Somewhere along the way, you learned that love means helping someone become their best self, even when they’re actively hurting you. You see the potential, the wounded person underneath the bravado, and you believe your love can heal them. Narcissists are very good at presenting themselves as misunderstood souls who just need the right person to see their true worth.
This savior complex keeps you invested long past the point when you should leave. The truth is that narcissists rarely change because they rarely believe anything is wrong with them.
9. You Don’t Trust Your Own Perception

Gaslighting—the systematic undermining of your sense of reality—is a core narcissist tactic. If you’ve been in these relationships before, you may have learned to doubt your own perceptions. When something feels wrong, you second-guess yourself. When they tell you their behavior is normal and you’re overreacting, part of you believes them.
This diminishment of self-trust makes you more vulnerable to the next narcissist, not less. Each relationship leaves you a little less certain of your own judgment, which is exactly the condition narcissists thrive in. Rebuilding trust in your own perception is essential.
10. You’re Drawn To Confidence

There’s something magnetic about someone who seems completely sure of themselves, especially if you struggle with self-doubt. Narcissists project unwavering confidence—they know what they want, they take up space, and they seem unbothered by the insecurities that plague you. It feels like being near them might transfer some of that certainty to you.
But narcissistic confidence is a mask over deep insecurity. What looks like self-assurance is actually a constant performance designed to get external validation. The confidence you’re attracted to isn’t real—and even if it were, you can’t borrow someone else’s self-worth.
11. You Confuse Drama With Depth

Relationships with narcissists are never boring. There’s always a crisis, a betrayal, a reconciliation, a grand gesture. If you’ve come to associate emotional intensity with emotional depth, the stability of a healthy relationship might feel flat by comparison. Where’s the passion? Where’s the fight-then-makeup cycle that felt like proof you mattered?
This confusion between drama and depth can keep you hooked on dysfunction. Learning to appreciate consistency, reliability, and calm connection as signs of real love—rather than boring love—is part of rewiring your expectations.
12. You Ignore Red Flags Because The Good Parts Are Good

Narcissists aren’t awful all the time. If they were, no one would stay. They’re capable of incredible charm, generosity, and what feels like genuine connection—just not consistently.

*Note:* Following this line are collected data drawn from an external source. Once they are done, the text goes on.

P -3.545 4.526 11.613
P -0.509 5.537 11.613
P 2.526 6.55 11.613
P -4.556 7.56 11.613
P -1.521 8.572 11.613
B -1.015 1.996 12.747
B -5.062 4.02 12.747
B -2.027 5.031 12.747
B 1.008 6.043 12.747
B -6.074 7.055 12.747
B -3.039 8.066 12.747
B -0.003 9.078 12.747
B -4.05 11.102 12.747
P -0.509 0.479 13.88
P -4.556 2.502 13.88
P -1.521 3.514 13.88
P 1.514 4.526 13.88
P -5.568 5.537 13.88
P -2.533 6.549 13.88
P 0.502 7.561 13.88
P -3.544 9.584 13.88
B -3.039 3.008 15.013
B -0.003 4.02 15.013
B -7.085 5.031 15.013
B -4.05 6.043 15.013
B -1.015 7.055 15.013
B 2.02 8.067 15.013
B -5.062 9.078 15.013
B -2.027 10.09 15.013
P -2.533 1.49 16.145
P 0.502 2.502 16.145
P -6.58 3.514 16.145
P -3.544 4.526 16.145
P -0.509 5.537 16.145
P 2.526 6.549 16.145
P -4.556 7.561 16.145
P -1.521 8.572 16.145
B -1.015 1.996 17.278
B -5.062 4.02 17.278
B -2.027 5.031 17.278
B 1.008 6.043 17.278
B -6.074 7.055 17.278
B -3.039 8.066 17.278
B -0.003 9.078 17.278
B -4.05 11.102 17.278
P -0.509 0.479 18.41
P -4.556 2.502 18.41
P -1.521 3.514 18.41
P 1.514 4.526 18.41
P -5.568 5.537 18.41
P -2.533 6.549 18.41
P 0.502 7.561 18.41
P -3.544 9.584 18.41
B -3.039 3.008 19.543
B -0.003 4.02 19.543
B -7.085 5.031 19.543
B -4.05 6.043 19.543
B -1.015 7.055 19.543
B 2.02 8.067 19.543
B -5.062 9.078 19.543
B -2.027 10.09 19.543
P -2.533 1.49 20.676
P 0.502 2.502 20.676
P -6.58 3.514 20.676
P -3.544 4.526 20.676
P -0.509 5.537 20.676
P 2.526 6.549 20.676
P -4.556 7.561 20.676
P -1.521 8.572 20.676
B -1.015 1.996 21.808
B -5.062 4.02 21.808
B -2.027 5.031 21.808
B 1.008 6.043 21.808
B -6.074 7.055 21.808
B -3.039 8.066 21.808
B -0.003 9.078 21.808
B -4.05 11.102 21.808
P -0.509 0.479 22.941
P -4.556 2.502 22.941
P -1.521 3.514 22.941
P 1.514 4.526 22.941
P -5.568 5.537 22.941
P -2.533 6.549 22.941
P 0.502 7.561 22.941
P -3.544 9.584 22.941
B -3.039 3.009 24.071
B -0.004 4.021 24.071
B -7.086 5.032 24.071
B -4.051 6.045 24.071
B -1.015 7.056 24.071
B 2.019 8.068 24.071
B -5.062 9.079 24.071
B -2.028 10.092 24.071
P -2.531 1.49 25.198
P 0.502 2.508 25.197
P -6.578 3.514 25.198
P -3.545 4.531 25.197
P -0.508 5.537 25.198
P 2.526 6.554 25.197
P -4.555 7.56 25.198
P -1.521 8.578 25.197
B -1.016 2 26.343
B -5.062 4.024 26.343
B -2.026 5.032 26.343
B 1.008 6.047 26.343
B -6.073 7.056 26.343
B -3.039 8.071 26.343
B -0.003 9.079 26.343
B -4.05 11.103 26.343
P -0.644 0.436 27.534
P -4.691 2.459 27.534
P -1.382 3.563 27.541
P 1.38 4.483 27.534
P -5.429 5.587 27.541
P -2.667 6.506 27.534
P 0.641 7.61 27.541
P -3.405 9.634 27.541
B -3.038 3.014 27.818
B -7.084 5.037 27.818
B -1.014 7.06 27.818
B -5.061 9.084 27.818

The good moments become the evidence you use to dismiss the bad ones. They’re not always like that. You’ve seen how great they can be.
This selective memory keeps you trapped. You’re remembering a highlight reel while living through a pattern of manipulation. Learning to weigh the whole relationship rather than just the peaks is essential for seeing clearly.
13. You Haven’t Grieved What You Didn’t Get

Sometimes the pull toward narcissists is about trying to rewrite an old story. If your parent was emotionally unavailable, winning the love of an unavailable partner feels like it would heal that original wound. If you can just get this person to love you, maybe it proves you were worthy all along.
But a narcissist can never give you what a parent didn’t. The wound you’re trying to heal isn’t in this relationship—it’s in your history. Until you grieve what you didn’t receive as a child, you’ll keep looking for it in people who are constitutionally incapable of providing it.